Mandates by Singaporean institutions may double in size over the next five years to S$110 billion ($64 billion), according to the most recent annual Singapore Assets Report published by Bermuda Trust, a subsidiary of Bank of Bermuda.
The report, undertaken in collaboration with local asset management consultancy GFIA, estimates the outstanding mandates from government and government-linked institutions total S$50-60 billion. This could grow rapidly if the board of the Central Provident Fund outsources to external managers more aggressively, and if statutory boards and government-linked companies (GLCs) continue to outsource in line with economic growth.
Both of these assumptions, however, are optimistic. CPF members' assets stand at S$91 billion ($52.6 billion), and it does use a few external fund managers - but the vast majority of assets are invested in short-term Singapore dollar instruments. Although GFIA believes the CPF board could outsource an additional S$8 billion without jeopardizing its risk controls, and notes there has been a modest increase, the report acknowledges that the organization has never indicated a desire to do so. As for the stat boards and GLCs, their outsourcing is based on a 6.7% annual GDP growth rate for the next five years, which seems rosy.

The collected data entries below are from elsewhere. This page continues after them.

Relaxed structures: Ta2WB2

In Ta2WB2, every Ta atom was replaced by Ti, Mo or Hf. Each began in the structure of Ta2WB2, and the atoms and the lattice relaxed within its symmetry.

Ta2WB2 (P4/mbm), relaxed in BEEF-vdW (VASP):
{"group": "P4/mbm", "cell": {"a": 6.12, "c": 3.292}, "sites": [["B", "4h", 0.1111, 0.3889, 0.5], ["Ta", "4g", 0.1767, 0.6767, 0], ["W", "2b", 0, 0, 0.5]]}

Ta2WB2 (P4/mbm), relaxed in revTPSS (VASP):
{"group": "P4/mbm", "cell": {"a": 6.081, "c": 3.265}, "sites": [["B", "4h", 0.1115, 0.3885, 0.5], ["Ta", "4g", 0.1768, 0.6768, 0], ["W", "2b", 0, 0, 0.5]]}

Ti2WB2 (P4/mbm), relaxed in BEEF-vdW (VASP):
{"group": "P4/mbm", "cell": {"a": 6.033, "c": 3.179}, "sites": [["B", "4h", 0.1072, 0.3928, 0.5], ["Ti", "4g", 0.1809, 0.6809, 0], ["W", "2b", 0, 0, 0.5]]}

Ti2WB2 (P4/mbm), relaxed in revTPSS (VASP):
{"group": "P4/mbm", "cell": {"a": 6.004, "c": 3.154}, "sites": [["B", "4h", 0.108, 0.392, 0.5], ["Ti", "4g", 0.1808, 0.6808, 0], ["W", "2b", 0, 0, 0.5]]}

Mo2WB2 (P4/mbm), relaxed in PBEsol (our DFT code):
{"group": "P4/mbm", "cell": {"a": 5.999, "c": 3.129}, "sites": [["B", "4h", 0.1148, 0.3852, 0.5], ["Mo", "4g", 0.1716, 0.6716, 0], ["W", "2b", 0, 0, 0.5]]}

Mo2WB2 (P4/mbm), relaxed in BEEF-vdW (VASP):
{"group": "P4/mbm", "cell": {"a": 6.052, "c": 3.161}, "sites": [["B", "4h", 0.1144, 0.3856, 0.5], ["Mo", "4g", 0.1715, 0.6715, 0], ["W", "2b", 0, 0, 0.5]]}

Mo2WB2 (P4/mbm), relaxed in revTPSS (VASP):
{"group": "P4/mbm", "cell": {"a": 6.017, "c": 3.139}, "sites": [["B", "4h", 0.1152, 0.3848, 0.5], ["Mo", "4g", 0.1714, 0.6714, 0], ["W", "2b", 0, 0, 0.5]]}

Hf2WB2 (P4/mbm), relaxed in PBEsol (our DFT code):
{"group": "P4/mbm", "cell": {"a": 6.24, "c": 3.358}, "sites": [["B", "4h", 0.1056, 0.3944, 0.5], ["Hf", "4g", 0.183, 0.683, 0], ["W", "2b", 0, 0, 0.5]]}

Hf2WB2 (P4/mbm), relaxed in BEEF-vdW (VASP):
{"group": "P4/mbm", "cell": {"a": 6.298, "c": 3.393}, "sites": [["B", "4h", 0.1055, 0.3945, 0.5], ["Hf", "4g", 0.1829, 0.6829, 0], ["W", "2b", 0, 0, 0.5]]}

Hf2WB2 (P4/mbm), relaxed in revTPSS (VASP):
{"group": "P4/mbm", "cell": {"a": 6.251, "c": 3.357}, "sites": [["B", "4h", 0.1062, 0.3938, 0.5], ["Hf", "4g", 0.1827, 0.6827, 0], ["W", "2b", 0, 0, 0.5]]}

Hf2WB2 (P4/mbm), held on the lattice of Ta2WB2, relaxed in r2SCAN (our DFT code):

In all, 2002 proved a very flat year for institutional mandates. But the nature of those mandates has been changing away from traditional investments in global equities, global bonds and Singaporean assets, toward specialist mandates such as emerging markets, high-yield debt, small-cap equities and even hedge funds. This means that the cozy group of 40-50 traditional fund management houses that have dominated the business will see their hold erode in favour of specialist managers.
If growth in the institutional market is possible but perhaps unlikely, the retail market suggests real prospects. The report outlined a few scenarios for the growth of retail unit trusts. The likely scenario is 20% annual growth in fund assets, leading to a S$39 billion retail industry by 2007. This is despite three years of average compound unweighted performance of -31% for the universe of Singapore-registered unit trusts.
The good news is based on recent liberalizations, such as allowing direct sale of foreign funds, as well as expanding distribution via banks and insurance agents. Legislation last year also paved the way for developing an independent financial planning industry.
In addition, Mercer Investment Consulting is helping the government establish the framework for a managed pensions scheme for CPF members. The CPF is reinventing itself as a deliverer of retirement products managed by external professionals. The report says that while S$91 billion of CPF money is available for investments, only S$27 billion has actually been allocated.